The proposal, made to labor policy experts, was unveiled Thursday during a meeting of the Labor Policy Council and comes amid mounting calls to improve the treatment of nonregular workers.

Internal affairs ministry statistics show such workers constitute nearly 40 percent of the total workforce and 60 percent of all female employees.

The proposal also followed a survey released Wednesday showing that nearly half of all female temporary workers have experienced harassment during their pregnancy and application for child care leave.

Many women working on a nonregular basis are unable to rejoin the workforce after childbirth due to difficulties in qualifying for up to one year of child care leave.

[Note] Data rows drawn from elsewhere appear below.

Relaxed structures: P63/mmc Mg(0001) on Pn-3m SiC2N4(111)

9 cells of Mg(0001) on 1 of SiC2N4(111), with [1-210] along [10-1]; the film is strained by −0.4% and −0.4% in the plane and +0.3% along its normal. The learned potential PET-MAD placed the film on the substrate, for up to three pairs of terminations. DFT then relaxed up to 6 Å on each side of the interface, with the rest of the substrate held and the rest of the film rigid, and the same atoms of each slab alone.

The interface (20 C, 45 Mg, 40 N and 10 Si atoms), relaxed in r2SCAN+rVV10:
115
Lattice="9.3895 0 0 -4.6948 8.1316 0 0 0 43.2" pbc="T T F"
N 8.855 0.623 7.035
C 9.133 0.301 8.155
N -1.082 3.932 8.22
N 6.016 3.112 8.346
C 7.15 3.517 8.312
N 1.472 5.182 8.411
Si -0.161 5.287 8.438
N -0.875 6.764 8.438
C 2.371 4.34 8.512
N 3.306 3.602 8.561
C -0.584 7.964 8.556
N 4.302 0.99 8.658
Si 4.575 2.593 9.122
N -4.641 8.079 9.322
N 4.727 2.706 10.76
Si -4.692 8.13 10.946
N 0.006 1.569 11.617
N -3.329 7.33 11.586
N 3.333 7.343 11.592
C 0 2.711 11.977
C 4.695 2.711 11.977
C -2.347 6.776 11.977
C 2.347 6.776 11.977
N 0 3.844 12.377
N -1.366 6.21 12.377
N 1.366 6.21 12.377
Si 0 5.421 12.935
N 4.695 2.711 13.179
N 0 5.421 14.608
Si 4.695 2.711 14.852
N 3.329 1.922 15.409
N 6.061 1.922 15.409
N 4.695 4.288 15.409
C 2.347 1.355 15.81
C 7.042 1.355 15.81
C 0 5.421 15.81
C 4.695 5.421 15.81
N 1.366 0.789 16.211
N 8.024 0.789 16.211
N 4.695 6.554 16.211
Si 0 0 16.768
N 0 5.421 17.012
N 0 0 18.441
Si 0 5.421 18.685
N -1.366 4.632 19.243
N 1.366 4.632 19.243
N 0 6.998 19.243
C 0 0 19.643
C 4.695 0 19.643
C -2.347 4.066 19.643
C 2.347 4.066 19.643
N 4.694 1.139 20.022
N 3.323 3.504 20.061
N 6.066 3.504 20.062
Si 4.695 2.709 20.577
N 4.695 8.101 20.855
N 0.015 2.542 21.929
C 0.013 3.73 22.187
Si 0.006 0.901 22.265
N 4.695 2.68 22.268
N 0.014 4.923 22.326
N -1.35 7.259 22.642
N 1.353 7.282 22.635
C -2.322 7.912 22.86
C 2.33 7.929 22.852
N 1.395 0.471 23.198
N 8.004 0.482 23.2
Si 0.012 6.345 23.312
C 4.693 2.585 23.456
N 4.691 2.508 24.688
Mg 1.518 0.699 25.581
Mg 7.876 0.715 25.591
Mg -0.009 3.401 25.839
Mg 3.088 3.478 25.825
Mg 6.295 3.48 25.816
Mg -1.56 6.141 25.801
Mg 1.536 6.128 25.785
Mg 4.669 0.73 25.88
Mg 4.69 6.17 25.903
Mg -1.61 7.97 28.334
Mg 1.581 7.976 28.327
Mg 1.571 2.538 28.384
Mg 7.794 2.522 28.386
Mg -0.01 5.246 28.377
Mg 3.116 5.248 28.436
Mg 6.236 5.257 28.409
Mg 4.683 7.992 28.351
Mg 4.681 2.574 28.462
Mg 1.558 0.738 30.967
Mg 4.688 0.738 30.967
Mg 7.818 0.738 30.967
Mg -0.007 3.449 30.967
Mg 3.123 3.449 30.967
Mg 6.253 3.449 30.967
Mg -1.572 6.159 30.967
Mg 1.558 6.159 30.967
Mg 4.688 6.159 30.967
Mg 1.56 2.546 33.569
Mg 4.689 2.546 33.569
Mg 7.819 2.546 33.569
Mg -0.005 5.256 33.569
Mg 3.125 5.256 33.569
Mg 6.255 5.256 33.569
Mg -1.57 7.967 33.569
Mg 1.56 7.967 33.569
Mg 4.689 7.967 33.569
Mg 1.558 0.739 36.191
Mg 4.688 0.739 36.191
Mg 7.818 0.739 36.191
Mg -0.007 3.449 36.191
Mg 3.123 3.449 36.191
Mg 6.253 3.449 36.191
Mg -1.572 6.16 36.191
Mg 1.558 6.16 36.191
Mg 4.688 6.16 36.191

The slab of Pn-3m SiC2N4(111) alone (20 C, 40 N and 10 Si atoms), relaxed in r2SCAN+rVV10:
70
Lattice="9.3895 0 0 -4.6948 8.1316 0 0 0 30.24" pbc="T T F"
N 8.855 0.623 6.756
C 9.133 0.301 7.876
N -1.082 3.932 7.941
C 7.15 3.517 8.033
N 6.016 3.112 8.067
N 1.472 5.182 8.132
C 2.371 4.34 8.233
Si -0.161 5.287 8.159
N -0.875 6.764 8.159
N 3.306 3.602 8.282
C -0.584 7.964 8.277
N 4.302 0.99 8.379
Si 4.575 2.593 8.843
N -4.641 8.079 9.043
N 4.727 2.706 10.481
Si -4.692 8.13 10.667
N 0.006 1.569 11.338
N -3.329 7.33 11.308
N 3.333 7.343 11.314
C 0 2.711 11.698
C 4.695 2.711 11.698
C -2.347 6.776 11.698
C 2.347 6.776 11.698
N 0 3.844 12.099
N -1.366 6.21 12.099
N 1.366 6.21 12.099
Si 0 5.421 12.656
N 4.695 2.711 12.9
N 0 5.421 14.329
Si 4.695 2.711 14.573
N 3.329 1.922 15.13
N 6.061 1.922 15.13
N 4.695 4.288 15.13
C 2.347 1.355 15.531
C 7.042 1.355 15.531
C 0 5.421 15.531
C 4.695 5.421 15.531
N 1.366 0.789 15.932
N 8.024 0.789 15.932
N 4.695 6.554 15.932
Si 0 0 16.489
N 0 5.421 16.733
N 0 0 18.162
Si 0 5.421 18.406
N -1.366 4.632 18.964
N 1.366 4.632 18.964
N 0 6.998 18.964
C 0 0 19.364
C 4.695 0 19.364
C -2.347 4.066 19.364
C 2.347 4.066 19.364
N 6.052 3.441 19.615
N 3.323 3.455 19.698
N 4.676 1.095 19.861
Si 4.709 2.725 20.38
N 4.698 8.064 20.569
N 4.794 2.898 22.031
Si -0.036 0.321 22.172
C -0.433 3.165 22.34
N -0.601 4.375 22.347
N -0.338 1.987 22.351
C 5.067 4.099 22.422
Si -0.059 5.88 22.575
N 5.329 5.196 22.784
N 1.543 6.12 22.751
C 2.461 6.925 22.837
N -1.08 7.121 22.768
C -2.207 7.59 22.816
N 1.461 0.05 22.917
N 3.368 7.683 22.961

The strained slab of P63/mmc Mg(0001) alone (45 Mg atoms), relaxed in r2SCAN+rVV10:
45
Lattice="9.3895 0 0 -4.6948 8.1316 0 0 0 24" pbc="T T F"
Mg 1.551 0.766 6.778
Mg 4.683 0.767 6.783
Mg 7.812 0.765 6.783
Mg -0.01 3.478 6.781
Mg 3.119 3.477 6.784
Mg 6.249 3.476 6.779
Mg -1.577 6.188 6.785
Mg 1.554 6.188 6.78
Mg 4.682 6.188 6.783
Mg 1.559 2.576 9.402
Mg 4.69 2.577 9.405
Mg 7.818 2.578 9.404
Mg -0.007 5.288 9.405
Mg 3.122 5.288 9.404
Mg 6.252 5.288 9.402
Mg -1.571 8 9.403
Mg 1.56 7.997 9.403
Mg 4.689 7.998 9.403
Mg 1.554 0.768 11.998
Mg 4.684 0.768 11.998
Mg 7.814 0.768 11.998
Mg -0.011 3.479 11.998
Mg 3.119 3.479 11.998
Mg 6.249 3.479 11.998
Mg -1.575 6.189 11.998
Mg 1.554 6.189 11.998
Mg 4.684 6.189 11.998
Mg 1.556 2.576 14.6
Mg 4.686 2.576 14.6
Mg 7.816 2.576 14.6
Mg -0.009 5.286 14.6
Mg 3.121 5.286 14.6
Mg 6.251 5.286 14.6
Mg -1.574 7.997 14.6
Mg 1.556 7.997 14.6
Mg 4.686 7.997 14.6
Mg 1.554 0.768 17.222
Mg 4.684 0.768 17.222
Mg 7.814 0.768 17.222
Mg -0.011 3.479 17.222
Mg 3.119 3.479 17.222
Mg 6.249 3.479 17.222
Mg -1.576 6.189 17.222
Mg 1.554 6.189 17.222
Mg 4.684 6.189 17.222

A mere 4 percent were able to return to work after taking such leave, according to 2010 statistics from the National Institute of Population and Social Security Research.

The ministry proposed relaxing current prerequisites for the leave by scrapping a rule that says a successful applicant must be expected to remain on the payroll after their child turns 1. It also suggested easing another rule that stipulates the same applicant must be deemed unlikely to lose their employment contract before the child turns 2.

“As the number of nonregular workers is on the rise, there are more calls to make it easier for them to take child care leave. The public is increasingly of the opinion that they should be granted such leave, too,” a welfare ministry official, who asked to remain anonymous, said after the meeting.

Last month Matahara Net, a group fighting discrimination against pregnant workers, petitioned the ministry to relax maternity leave requirements, which it says have traditionally given unscrupulous employers leeway to deny nonregular workers child care leave on their own terms.

On a related note, the panel also examined the outcome of the first-ever survey conducted by the ministry on discrimination against pregnant workers — a phenomenon known as maternity harassment, or matahara in Japanese, that critics say is still rampant in Japan’s male-dominated corporate society.

The survey, carried out on some 3,500 female employees aged 25 to 44 nationwide, found that 48.7 percent of temporary workers had experienced such harassment, mostly in the forms of verbal abuse and layoffs based on their pregnancy and application for child care leave. This compared to 21.8 percent of full-time workers.

The harassment was inflicted on the victims mostly by their male immediate superiors, followed by other male bosses, female immediate superiors and female co-workers. The verbal abuse to which they were subjected included comments such as “you’re causing us trouble” and “you’d better quit.”